EXCERPTS
Some daycares in rural parts of P.E.I. could have trouble enrolling enough children to qualify for new provincial funding.
The new money for early childhood development, announced Friday, comes with a lot of conditions attached: a provincial curriculum, certification for all teachers, accepting infants, accepting children with special needs. Elizabeth Jeffery, who runs Little Wonders Early Learning Centre in Charlottetown, is happy to meet those conditions.
"If the government is going to give us money to run these quality programs, then I think we need to step up and take the training that needs to happen," Jeffery told CBC News Monday.
But there is one condition that concerns some operators in rural areas of the province, a minimum enrolment of 40 students.
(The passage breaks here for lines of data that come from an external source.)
Calculated properties

C9H14Cl2OTi (P21) was studied in r2SCAN+rVV10, where its effective mass of electrons equals 30.00 m_0. Within r2SCAN+rVV10, C₃₁H₂₆N₂O₄S₂ (P1) is found to have an effective mass of electrons of 4.50 m_0. Within r2SCAN+rVV10, Li₂ZrI₆ (lithium zirconium iodide) (R3̄) is found to have an effective mass of electrons of 2.40 m_0. Within r²SCAN, RbNp(PO₄)₂ (C2/m) is found to have an effective mass of electrons of 14.00 m_0. Within r2SCAN+rVV10, Ge8Se7S (P-1) is found to have an effective mass of electrons of 0.27 m_0. Within r2SCAN+U, LaMnPoO₆ (C2/c) is found to have an effective mass of electrons of 1.50 m_0. NaTlCuCl₆ (sodium thallium copper chloride) (C2) was studied in r2SCAN+rVV10, where its effective mass of electrons equals 17.00 m_0. Within r²SCAN, orthorhombic Gd₂Mo₃O₁₂ is found to have an effective mass of electrons of 3.20 m_0. Rb₂TbErSe₄ (rubidium terbium erbium selenide) (P2/m) was studied in r2SCAN+rVV10, where its effective mass of electrons equals 0.52 m_0. Within r²SCAN, SrCaMnS3 (Pnma) is found to have an effective mass of electrons of 0.86 m_0. Within r2SCAN+rVV10, KBa₂AsO (P4/mmm) is found to have an effective mass of electrons of 0.26 m_0. Pb₂(CO₃)Br₂ (P4/mbm) was studied in r²SCAN, where its effective mass of electrons equals 0.54 m_0. Within r²SCAN, BaRu2O6 (Pbam) is found to have an effective mass of electrons of 3.10 m_0. Ba₃SeF₃ (R3̄) was studied in r2SCAN+rVV10, where its effective mass of electrons equals 1.20 m_0. Within r2SCAN+rVV10, MnScInTe₃ (manganese scandium indium telluride) (P2₁/m) is found to have an effective mass of electrons of 1.20 m_0. Within r²SCAN, K₂Nb₃O₅Cl₇ (C2/c) is found to have an effective mass of electrons of 13.00 m_0. KGd(CO₃)F₂ (Fddd) was studied in r²SCAN, where its effective mass of electrons equals 25.00 m_0. Within r²SCAN, HfV₄S₈ (hafnium vanadium sulfide) (P6₃/mmc) is found to have an effective mass of electrons of 3.50 m_0. Within r2SCAN+U, Li₂AgUCl₈ (lithium silver uranium chloride) (P1̄) is found to have an effective mass of electrons of 17.00 m_0. Within r2SCAN+rVV10, PdCl₅ (palladium chloride) (P1̄) is found to have an effective mass of electrons of 2.60 m_0. HgBeTe₂ (mercury beryllium telluride) (Pmc2₁) was studied in r2SCAN+rVV10, where its effective mass of electrons equals 0.30 m_0. Within r2SCAN+rVV10, TlAgZrCl₆ (thallium silver zirconium chloride) (P3̄1c) is found to have an effective mass of electrons of 1.90 m_0. Within r2SCAN+U, Na3Mg2WO6 (C2/m) is found to have an effective mass of electrons of 4.70 m_0. Within r²SCAN, K8ThMo6O24 (P-1) is found to have an effective mass of electrons of 31.00 m_0. Within r2SCAN+rVV10, C₁₃H₁₁NO₄ (P1̄) is found to have an effective mass of electrons of 8.10 m_0. Within r2SCAN+rVV10, BaGa₄Te₇ (barium gallium telluride) (Pmn2₁) is found to have an effective mass of electrons of 0.40 m_0. benitoite-type BaSi₄O₉ was studied in r²SCAN, where its effective mass of electrons equals 0.63 m_0. Within r²SCAN, Y2O2Se (P63/mmc) is found to have an effective mass of electrons of 0.66 m_0. BaCaAuSb (F-43m) was studied in r2SCAN+rVV10, where its effective mass of electrons equals 0.18 m_0. Within r2SCAN+rVV10, C₈H₁₄N₂O₂ (P1̄) is found to have an effective mass of electrons of 10.00 m_0. MnHBr₄ (P1̄) was studied in r2SCAN+U+rVV10, where its effective mass of electrons equals 3.10 m_0. Na3PmEr2S6 (C2/m) was studied in r²SCAN, where its effective mass of electrons equals 0.55 m_0.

NbSSe (No. 186), nanosheet, layer count 1 by PBE+rVV10L => calculated bandgap energy 0.00 eV
ordered Ge0.5Si0.5O2 (No. 65), (010) face, 6.1 Å thick film by PBE => surface energy per unit area 0.72 J/m²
Computed values

formula, symmetry, case, functional, remark, result
Y3PdZn2, P4/mmm, -, r2SCAN, -, lowest q = 0 optical phonon frequency ν_opt (minus sign if imaginary) 71.71 cm⁻¹
AsAuBaSr, No. 216, -, r2SCAN, -, lowest q = 0 optical phonon frequency ν_opt (minus sign if imaginary) 60.22 cm⁻¹; average κ_L at 300 K 0.931 W/mK; orientation-averaged phonon thermal conductivity at 300 K for isotopically pure material 0.931 W/mK
CuAl, P4/mmm, -, rVV10+SOC, -, lowest q = 0 optical phonon frequency ν_opt (minus sign if imaginary) 230.5 cm⁻¹
AlCoNbNi, No. 216, -, HSE06, doubtful, lowest q = 0 optical phonon frequency ν_opt (minus sign if imaginary) 189.9 cm⁻¹
CoNiIn2, P4/mmm, -, r2SCAN, -, lowest q = 0 optical phonon frequency ν_opt (minus sign if imaginary) 110.8 cm⁻¹
MgNi2Al, P4/mmm, -, PBEsol, -, lowest q = 0 optical phonon frequency ν_opt (minus sign if imaginary) 172.2 cm⁻¹
MgTiTeO6, P312, -, PBEsol, -, lowest q = 0 optical phonon frequency ν_opt (minus sign if imaginary) 83.16 cm⁻¹
Ba2CoCu2O2S2, No. 139, at p = 3 GPa, PET-OMat-S (machine-learned potential), doubtful: it relaxed to a cell whose proportions differ from the given one's by over 8%, lowest q = 0 optical phonon frequency ν_opt (minus sign if imaginary) 52.69 cm⁻¹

{"compound": "monoclinic InGeP", "space_group": "No. 8", "method": "HSE06", "DOS near E_F (about ±0.2 eV) [states/eV per atom]": 0.352, "⟨v_F⟩ [10⁵ m/s]": 12.12}
{"compound": "GeGaSbSe", "space_group": "P3m1", "method": "SevenNet-0+D3(BJ) (machine-learned potential)", "mean atomic volume [Å^3/atom]": 26.0}
{"compound": "tetragonal GaAl4N5", "space_group": "No. 82", "system": "under 10 GPa", "method": "LDA", "calculated E_g [eV]": 3.34}
{"compound": "orthorhombic Na2LiTlI4", "space_group": "No. 65", "system": "biaxially strained by -0.5% in the (010) plane", "method": "r²SCAN", "unit cell dimension a [Å]": 9.295, "b-axis lattice constant [Å]": 13.09, "c [Å]": 4.520, "mass per unit volume [g/cc]": 4.620, "average nearest-neighbor distance [Å]": 3.159, "shortest bond length from Tl to its first coordination sphere [Å]": 3.445}
{"compound": "orthorhombic Hf2TaNbC4", "space_group": "No. 65", "method": "HSE06", "DOS near E_F (about ±0.2 eV) [states/eV per atom]": 0.251}
{"compound": "tetragonal Ti4RhPd", "space_group": "No. 123", "method": "r²SCAN", "formation enthalpy [eV/atom]": -0.57}
{"compound": "NaGaAs", "space_group": "C2/m", "system": "+2.25% shear strain between [001] and [010]", "method": "PBEsol", "frequency of the lowest Γ-point optical mode (negative values denote imaginary frequencies) [cm-1]": 77.05}
{"compound": "monoclinic Sn5SiAs6", "space_group": "No. 8", "method": "r²SCAN+D3(BJ)", "frequency of the lowest Γ-point optical mode (negative values denote imaginary frequencies) [cm-1]": 45.66}
{"compound": "PdAuAgIn", "space_group": "I-4m2", "method": "PET-OMat-S (machine-learned potential)", "frequency of the lowest Γ-point optical mode (negative values denote imaginary frequencies) [cm-1]": 75.51}
{"compound": "Ta4AlW5", "space_group": "P4/mmm", "system": "-0.5% biaxial strain in the (001) plane", "method": "EAM (force field)", "mean atomic volume [Å^3/atom]": 16.7}
{"compound": "In3AlO6", "space_group": "P-6m2", "method": "PBEsol", "bulk elastic modulus [GPa]": 175}
{"compound": "Na2LiRhCl6", "space_group": "R3", "system": "+1.6% uniaxial strain along [0001]", "method": "HLE17", "calculated direct band gap [eV]": 2.334}
{"compound": "cubic perovskite MgRbCl3", "method": "vdW-DF-cx", "mean atomic volume [Å^3/atom]": 25.3, "expt.": "MgRbCl3 (P63/mmc): volume = 25.54 Å³/atom (diffraction)"}
{"compound": "tetragonal PtAuAgIn", "space_group": "No. 131", "method": "PBEsol", "formation enthalpy [eV/atom]": -0.21}
{"compound": "Sb2S2Se", "space_group": "R-3m", "method": "SevenNet-0+D3(BJ) (machine-learned potential)", "remark": "without LO-TO splitting", "highest-frequency Γ mode without LO–TO splitting [cm-1]": 290}
{"compound": "tetragonal Ca2PtPd", "space_group": "No. 123", "method": "PET-OMat-S (machine-learned potential)", "frequency of the lowest Γ-point optical mode (negative values denote imaginary frequencies) [cm-1]": 66.07}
Simulation summary

According to r2SCAN, Sr2YAlS5 (Cmc21) has a mean Bader basin volume (Sr) of 18.8 Å³, a mean Bader basin volume (Y) of 14.3 Å³, a mean Bader basin volume (Al) of 5.3 Å³ and a mean Bader basin volume (S) of 31.8 Å³.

Calculated properties

compound; symmetry; system; theory; remark; result
cubic nickel monoaluminide; Pm-3m, no. 221; tensile loading in the [100] direction, uniaxial stress state; r2SCAN; past the first instability in r2SCAN; "ε_trans along [010] at ε_axial = +55% -11.4 %; ε_trans along [010] at ε_axial = +57.5% -11.5 %; ε_trans along [010] at ε_axial = +60% -11.5 %; ε_trans along [010] at ε_axial = +62.5% -11.6 %; ε_trans along [010] at ε_axial = +65% -11.7 %; ε_trans along [010] at ε_axial = +67.5% -11.8 %"
aluminum nitride; P63mc, no. 186; ordered alloy with Mg substituting for 1 of 8 Al atoms, WZ structure, P3m1 Al7MgN8 cell, charge state q = 0, tension ∥ [0001], other σij = 0; r2SCAN; -; "ε_trans along [2-1-10] at ε_axial = +14.2% -1.7 %; ε_trans along [2-1-10] at ε_axial = +14.7% -1.7 %; ε_trans along [2-1-10] at ε_axial = +15% -1.7 %; ε_trans along [2-1-10] at ε_axial = +15.3% -1.7 %"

We ran r2SCAN+rVV10 on the reaction N-H* + RuO4 → N-RuO3(OH)* on (101) face of α-cristobalite (SiO2) bearing 4.9 NH2 groups per square nanometer (surface cell area 1.63 nm²) (remark: the slab has a lower form; the surface is metastable, as it has a lower form) and found that its H–O separation at the saddle point for the bond that forms is 1.12 Å, its Ru–N separation at the saddle point for the bond that forms is 2.24 Å, its d_TS(N–H) of the bond cleaved in the reaction is 1.40 Å, its TS imaginary frequency (lower bound) is 917 1/cm and its zero-point energy of the transition state less that of the separated reactants is -0.08 eV.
- K2LuAlO4 (space group No. 10): r²SCAN electron band mass 0.42 mₑ
- Cs2CdO2 (space group No. 139): GGA-PBEsol electron band mass 0.63 mₑ
- Mg2Zn4Se4STe (space group No. 1): HSE06 electron band mass 0.16 mₑ
- AlNbO4 (space group P2/c): GGA-PBEsol electron band mass 1.34 mₑ
- ScInS2 (space group No. 166): optB88-vdW electron band mass 0.96 mₑ
- SnMgSeTe (space group No. 186): MS1 electron band mass 0.34 mₑ
- Li2CaI4 (space group C2/m): r2SCAN+D3(BJ)-ATM electron band mass 0.77 mₑ
- Ba2AlTaO6 (space group Fm-3m): vdW-DF-cx electron band mass 0.84 mₑ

Calculated properties

r²SCAN with HSE06 band edges gives a-ZrO2 with a crystalline ScZr overlayer, interfacial oxygen 2 nm⁻² (remark: a learned potential made the glass; doubtful) a hole barrier height of 4.386 eV.

r²SCAN with HSE06 band edges predicts that a-ZrO2 with a Ti3Tl overlayer (remark: a learned potential made the glass; doubtful) has a hole barrier height of 4.134 eV.

r²SCAN with HSE06 band edges predicts that a-HfO2 with a largely disordered AlPd overlayer, interfacial oxygen 7 nm⁻² (remark: a learned potential made the glass; doubtful) has a hole barrier height of 3.803 eV.

r²SCAN with HSE06 band edges gives a-Al2O3 with a largely disordered Pb3Ti overlayer, interfacial oxygen 2 nm⁻² (remark: a learned potential made the glass; doubtful) a hole barrier height of 4.243 eV.

r²SCAN with HSE06 band edges gives crystalline MoRu on amorphous ZrO2 with 4.5 O/nm² between them (remark: a learned potential made the glass; doubtful) a hole barrier height of 3.484 eV.

r²SCAN with hybrid band edges gives amorphous Ga0.6Ge0.4O1.7 on 4H-SiC (remark: a learned potential made the glass) a valence-band offset (4H-SiC minus Ga0.6Ge0.4O1.7) of 3.233 eV.

r²SCAN with hybrid band edges gives the a-Sc0.7Si0.3O1.65/4H-SiC interface (remark: a learned potential made the glass) a valence-band offset (4H-SiC minus Sc0.7Si0.3O1.65) of 2.394 eV.

r²SCAN with HSE06 band edges predicts that a-HfO2 with a crystalline Mo3Ir overlayer, interfacial oxygen 2 nm⁻² (remark: a learned potential made the glass; doubtful) has a hole barrier height of 3.577 eV.

r²SCAN with HSE06 band edges gives a-Al2O3 with a crystalline Cu3Ta overlayer (remark: a learned potential made the glass; doubtful) a hole barrier height of 4.235 eV.

r²SCAN with hybrid band edges gives amorphous Ga0.6Hf0.4O1.24N0.31 on GaN (remark: a learned potential made the glass) a valence-band offset (GaN minus Ga0.6Hf0.4O1.24N0.31) of 0.546 eV.

r²SCAN with hybrid band edges predicts that the a-Hf0.5Zr0.5O1.22N0.52/GaN interface (remark: a learned potential made the glass) has a valence-band offset (GaN minus Hf0.5Zr0.5O1.22N0.52) of 0.354 eV.

r²SCAN with hybrid band edges gives the a-Ga0.6Ti0.4O1.7/GaN interface (remark: a learned potential made the glass) a valence-band offset (GaN minus Ga0.6Ti0.4O1.7) of 1.164 eV.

{"compound": "Li4CdGe2Te2Se5", "space_group": "P1", "method": "HSE", "calculated bandgap energy [eV]": 2.5}
{"compound": "Cs₆ZrTeF₈", "space_group": "Fm3̄m", "method": "r²SCAN+rVV10", "E_f [eV per atom]": -3.1}
{"compound": "Be₂GaAl₃O₈", "space_group": "P2₁/c", "method": "r²SCAN", "theoretical density [g/cc]": 4.22, "energy above the convex hull of competing phases [meV/atom]": 17, "cohesive energy of the solid [eV per atom]": 6.13}
{"compound": "Ba₃In₂WO₉", "space_group": "P3̄m1", "method": "r²SCAN", "E_f [eV per atom]": -2.6}
{"compound": "Rb₃Na(TeO₃)₂", "space_group": "P3̄", "method": "HSE", "calculated bandgap energy [eV]": 4.8}
{"compound": "VTcSi₄(111) slab", "space_group": "Cmmm", "method": "r²SCAN", "surface energy σ [J m-2]": 2.2}
{"compound": "Tl₃PaF₈(111) slab", "space_group": "Pm3̄m", "method": "r²SCAN", "surface energy σ [J m-2]": 0.1}
{"compound": "CaBe2Te2", "space_group": "R-3m", "system": "(10-14) surface", "method": "r²SCAN+rVV10", "surface energy σ [J m-2]": 0.4}
{"compound": "Hf9C2N8", "space_group": "P-1", "method": "r²SCAN", "compression modulus [GPa]": 247}
{"compound": "CuGaGe2P4", "space_group": "Pc", "method": "r²SCAN+rVV10", "shear modulus G [GPa]": 60, "elastic modulus [GPa]": 149}
{"compound": "Cu4TeSe", "space_group": "P3m1", "method": "r²SCAN", "volume per atom [Å³/atom]": 18}
{"compound": "Zr10Te11", "space_group": "P3m1", "system": "no spin", "method": "r²SCAN", "E_f [eV per atom]": -1.0}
Computed values

compound & space group & theory & result & experiment \\
\hline
alpha-Co & No. 194 & AM05 & longitudinal speed of sound 6.60 km/s; transverse speed of sound 3.63 km/s; Debye temperature 552 K & longitudinal speed of sound = 5.88 km/s (293 K), transverse speed of sound = 3.04 km/s, Debye temperature = 385 K (hexagonal, mean value) \\
EuZn2P2 & No. 164 & rev-vdW-DF2 & lattice constant a 4.063 Å; lattice constant c 6.801 Å & a = 4.086, c = 7.006 Å (single crystal, 293 K, single-crystal XRD) \\
gray As & - & PBEsol & lattice constant a 3.781 Å; lattice constant c 10.134 Å & a = 3.76, c = 10.555 Å (arsenic structure, 299 K, X-ray diffraction) \\
tetragonal MoSrO$_4$ & - & optB86b-vdW & calculated band gap 3.67 eV & - \\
{"compound": "tetragonal cobalt gold nickel silicide (CoAu2Ni3Si6)", "space_group": "#99", "method": "GGA-PBEsol", "ΔE_f [eV atom⁻¹]": -0.26}
{"compound": "tetragonal scandium nickel silicide (ScNi2Si3)", "space_group": "#139", "method": "HSE", "remark": "doubtful: it includes the strain energy of another functional's geometry", "ΔE_f [eV atom⁻¹]": -0.70}
{"compound": "tetragonal silver aluminum titanium selenide (AgAlTiSe4)", "space_group": "#82", "method": "PET-OMAD-S (machine-learned potential)", "ΔE_f [eV atom⁻¹]": -0.67}
{"compound": "tetragonal GdYIn2Al4 intermetallic", "space_group": "#123", "method": "MACE-MPA-0 (machine-learned potential)", "ΔE_f [eV atom⁻¹]": -0.38}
Computed values

r2SCAN predicts that ZrNiSi2 (Cmcm, no. 63) has a permittivity at 633 nm (ε1) of 0.45 and a permittivity at 633 nm (ε2) of 23.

Simulation summary

When GaAlN2 (P3m1) is calculated with GGA-PBEsol, the calculated Eg is 2.8 eV.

Simulation summary

## Sc4RhPd2Ga [R-3m]
r2SCAN results
volume: 18 Å3/atom

## Co3Ga2Al2(0001) surface [R-3m], thickness t = 12.8 Å
HISS results
work function Φ: 4.7 eV

## Ni2InGa2(10-10) surface [P-3m1], thickness t = 11.0 Å
r²SCAN+rVV10 results
D(E) averaged from about 0.2 eV below to about 0.2 eV above EF: 0.431 states/eV per atom

## β-iron disilicide
DD-RSH-CAM results
calculated largest eigenvalue gap in the neighborhood of the Fermi level: 1.506 eV
calculated energy gap between occupied and unoccupied states: 1.506 eV
measured: band gap 0.88 eV (thermal gap, extrapolated to 0 K, intrinsic resistivity)

## Hf2Cu2Ga [P4/mbm]
MACE-MPA-0 (machine-learned potential) results
frequency of the lowest Γ-point optical mode (negative values denote imaginary frequencies): 61.86 cm⁻¹

## CoCu5Al(100) surface [I4mm], thickness t = 3.9 Å
r2SCAN results
γ_surf: 1.8 J m-2

## ordered Cd0.25Zn0.75O [Pm], copper incorporated on the cadmium sublattice (site 2 of 2), on 1 of 4 sublattice sites
HSE06 results
calculated largest eigenvalue gap in the neighborhood of the Fermi level: 1.991 eV
calculated energy gap between occupied and unoccupied states: 1.991 eV
total spin moment ms of the cell: 1 μB
maximum local spin moment: 0.763 μB
measured: Cd0.25Zn0.75O (alloy, P63mc): band gap 2.46 eV (film, near-band-edge luminescence)

## Sr2V2O7 (strontium pyrovanadate) [C2/m], (110) face, thickness t = 17.6 Å
LDA+U results
remark: doubtful: it includes the strain energy of another functional's geometry
γ_surf: 0.7 J m-2

## NaLiZnSe2 [C2/m]
HISS results
calculated band gap Eg: 3.2 eV

## Mg4Pt2GaSi [P-6m2], neutral platinum antisite on the gallium site, 32-atom cell, chemical potentials of the pure elements
r2SCAN results
remark: doubtful
defect formation energy: 1.1 eV

## KCuTe(11-20) surface [P-6m2], thickness t = 15.4 Å
HSE06 results
mean nearest-neighbour distance: 2.824 Å
film thickness measured between the outermost atomic centers: 13.72 Å
shortest nearest-neighbor distance: 2.430 Å

## Ru4Ni(010) surface [Immm], thickness t = 7.4 Å
LDA results
work function Φ: 5.0 eV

Formula  Symmetry  Theory  Result  measured
FeGa2MnNi4  R-3m, #166  r2SCAN meta-GGA  formation enthalpy -0.31 eV per atom  -
(C4H8O4)Cl2  P-1, #2  r2SCAN+D4  formation enthalpy -0.72 eV per atom  -
CdGdTl  P6_3mc, #186  r2SCAN meta-GGA  volumetric mass density 10.15 g/cm3; decomposition energy ΔEd (compound minus competing phases) -27 meV/atom; cohesion energy 2.80 eV per atom; DOS(EF) 0.14 per eV per atom  -
Na2SrSnI6  P21/m  r2SCAN meta-GGA  theoretical Eg^dir 2.62 eV  -
ordered Cs0.5Rb0.5InF3  I-4, #82  r2SCAN meta-GGA  atomic volume 20.1 Å^3/atom  -
Mn2Zn4As2Te3  I-4m2  r2SCAN meta-GGA  formation enthalpy -0.46 eV per atom  -
FeNiSi  Pnma, #62  DFT (PBE)  volumetric mass density 6.95 g/cm3; cohesion energy 5.16 eV per atom; DOS(EF) 0.69 per eV per atom  -
Ir2AsPS2  P21  HSE06 hybrid DFT  theoretical Eg^dir 3.00 eV  -
ordered LiBr0.5Cl1.5  R-3m, #166  HSE06 hybrid DFT  theoretical Eg^dir 2.96 eV  -
Si3Sr5  I4/mcm, #140  r2SCAN meta-GGA  theoretical electronic band gap 0.00 eV  -
Ge4Pt4U3  Immm, #71  r2SCAN meta-GGA  atomic volume 19.1 Å^3/atom  -
Ba3N3Nb  P6_3/m, #176  r2SCAN meta-GGA  formation enthalpy -0.93 eV per atom  -
TiNi2Be  Fm-3m  r2SCAN meta-GGA  net spin moment 0.00 μB/atom  -
IrMoTi8  P4/n, #85  r2SCAN meta-GGA  atomic volume 16.4 Å^3/atom  -
MnAlI5  C2/c  r2SCAN+U+rVV10  volumetric mass density 4.24 g/cm3; decomposition energy ΔEd (compound minus competing phases) 50 meV/atom  -
tetragonal spinel zinc manganite  -  r2SCAN+U+rVV10  maximum magnetic moment on an individual atom 3.32 μ_B; magnetization 0.00 T; energy of the lowest non-ferromagnetic order relative to the ferromagnetic state -46 meV per magnetic atom  -
MnF3 (manganese(III) fluoride)  I4/mcm, #140  r2SCAN+U  formation enthalpy -2.75 eV per atom  MnF3 (C2/c): formation enthalpy -256 kcal/mol (298 K, mass spectrometry and calorimetry)
La2Y4NiAl2  Immm  r2SCAN meta-GGA  net spin moment 0.00 μB/atom  -
Cl6KNi2Tl  Fm-3m, #225  r2SCAN+rVV10  atomic volume 21.8 Å^3/atom  -
ScHfTe2  P63/mmc  r2SCAN meta-GGA  shear modulus μ 57 GPa; tensile modulus 140 GPa  -
TiV2Si6  C222  r2SCAN meta-GGA  net spin moment 0.00 μB/atom  -
AlH3  R-3c  r2SCAN meta-GGA  volumetric mass density 1.49 g/cm3; decomposition energy ΔEd (compound minus competing phases) -50 meV/atom; cohesion energy 2.72 eV per atom  density 1.42 g/cm³, cohesive energy 2.67 eV per atom
ThCr2Si2-type Co2RbSe2  -  r2SCAN meta-GGA  formation enthalpy -0.60 eV per atom  -
FeMn2O3  Immm, #71  r2SCAN+U  formation enthalpy -1.78 eV per atom  -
PET-OMAD-S (machine-learned potential) gives TiSi3O8 (space group Cmmm) an atomic volume of 8 Å3/atom.

AM05 gives Hf₂N₄TiZr (space group P-6m2, hexagonal) an atomic volume of 11 Å3/atom.

PET-MAD-S 1.6 (machine-learned potential) gives Pd₃PtSr₂ (space group R-3m, rhombohedral) an atomic volume of 20 Å3/atom.

PET-OMAD-S (machine-learned potential) predicts that AlNbPd₂ (space group P4/mmm, tetragonal) has an atomic volume of 15 Å3/atom.

GAM predicts that CSi₃Sn₄ (space group P3m1, trigonal) (+2.25% (0001) biaxial strain) has an atomic volume of 26 Å3/atom.

DFT-PBEsol predicts that SbSeY (space group I4/mmm, tetragonal) has an atomic volume of 25 Å3/atom.

SevenNet-0 (machine-learned potential) gives infinite-layer CaCuO₂ an atomic volume of 12 Å3/atom.

DFT-r2SCAN predicts that Mn2CoAl (space group F-43m) (+1.5% biaxial strain in the (110) plane) (remark: doubtful: the run may have ended in a false, metastable or unconverged electronic or spin state) has an atomic volume of 13 Å3/atom.

DFT-PBEsol predicts that Au₂BaS₂Se₂Sn (space group C2, monoclinic) has an atomic volume of 27 Å3/atom.

MACE-MPA-0 (machine-learned potential) predicts that Br₅ClInSr₂Tl (space group P1, triclinic) has an atomic volume of 40 Å3/atom.

GFN1-xTB (tight binding) gives Al₂As₂GaP (space group I-4m2, tetragonal) an atomic volume of 22 Å3/atom.

DFT-PBEsol predicts that scandium(III) sulfide (space group R-3, rhombohedral) (under an applied pressure of 0.5 GPa) has an atomic volume of 21 Å3/atom.

DFT-PBEsol gives N₆TiZn₃Zr₂ (space group C2/m, monoclinic) an atomic volume of 11 Å3/atom.

DFT-r2SCAN predicts that gallium ferrite (space group P6₃/mmc, hexagonal) (remark: not the ground state) has an atomic volume of 10 Å3/atom.

DFT-r2SCAN gives CsLiMnTe₂ (space group I-4m2, tetragonal) (remark: not the ground state) an atomic volume of 33 Å3/atom.

DFT-PBEsol predicts that half-Heusler titanium cobalt antimonide has an atomic volume of 16 Å3/atom.

HISS predicts that ordered Ge₀.₂Si₀.₈ (space group I-4m2, tetragonal) has an atomic volume of 20 Å3/atom.

PET-MAD-S 1.6 (machine-learned potential) gives ScInGaN3 (space group P3m1) an atomic volume of 11 Å3/atom.

HSE12s predicts that CGeSi (space group P-3m1, trigonal) has an atomic volume of 15 Å3/atom.

HSE03+SOC gives Ta9Sn2Pb (space group C2/m) an atomic volume of 19 Å3/atom.

Tersoff (force field) predicts that GeSi₅ (space group I-4m2, tetragonal) (under an applied pressure of 1 GPa) has an atomic volume of 20 Å3/atom.

r2SCAN+D3(BJ) predicts that ordered InSe₀.₂₅S₀.₇₅ (space group Pm, monoclinic) has an atomic volume of 27 Å3/atom.

DFT (LDA) gives Zr3S5Te (space group P3m1) an atomic volume of 22 Å3/atom.

r2SCAN+rVV10 gives AgIn₂LaZn (space group I4mm, tetragonal) an atomic volume of 23 Å3/atom.

optPBE-vdW predicts that BeZnGe2N4 (space group I-4) has an atomic volume of 11 Å3/atom.

DFT-PBEsol gives thortveitite (Sc2Si2O7) (space group C2/m) (-0.5% uniaxial strain along [001]) an atomic volume of 11 Å3/atom. Experiment gives unstrained Sc2Si2O7 (C2/m) a volume of 11.47 Å³/atom (diffraction).

r2SCAN+D3(BJ)-ATM predicts that Al₂Cu₂S₃Se (space group C2, monoclinic) has an atomic volume of 19 Å3/atom.

DFT-PBEsol gives Cd₂MgS₂Te (space group P3m1, trigonal) (+3% (0001) biaxial strain) an atomic volume of 28 Å3/atom.

MS-B86bl predicts that Cd2HgMgS4 (space group Pmm2) has an atomic volume of 25 Å3/atom.

DFT-r2SCAN predicts that AgMgRuSi (space group F-43m, cubic) has an atomic volume of 14 Å3/atom.

SCAN+rVV10 predicts that HgO₆Ti₂Zn (space group R3, rhombohedral) (under uniaxial strain of +2.4% in the [0001] direction) has an atomic volume of 11 Å3/atom.

WC gives ordered Ge₀.₇₅Sn₀.₂₅ (space group P3m1, trigonal) an atomic volume of 26 Å3/atom.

Shelly MacDonald-Manning runs the Down to Earth Child Care Centre in the East Point area. She wants to become a part of the provincial system and is happy to put her staff through the proper training, but she doesn't know how she could reach that enrollment.
"We're at our max, and we are for the fall as well, so we have our 20 and that's working fine," said MacDonald-Manning.
"Above and beyond 20, I'm not so sure. That's a big number for East Point."
The province has said it will be making exceptions to the 40-child rule. In some rural areas where there's only one daycare with fewer than 40 children to look after the province will allow that daycare to become an Early Years Centre. But if there's two or three daycares in one area with smaller numbers, the province said they'll have to band together.
"I'm quite a distance away from another centre," said MacDonald-Manning.
"I really want us to able to stay in this community. This community has supported me wonderfully,"
Operators have one month to decide whether they want to join the new provincial system for the fall. A lot of them say they want more specifics from the government before they make a decision.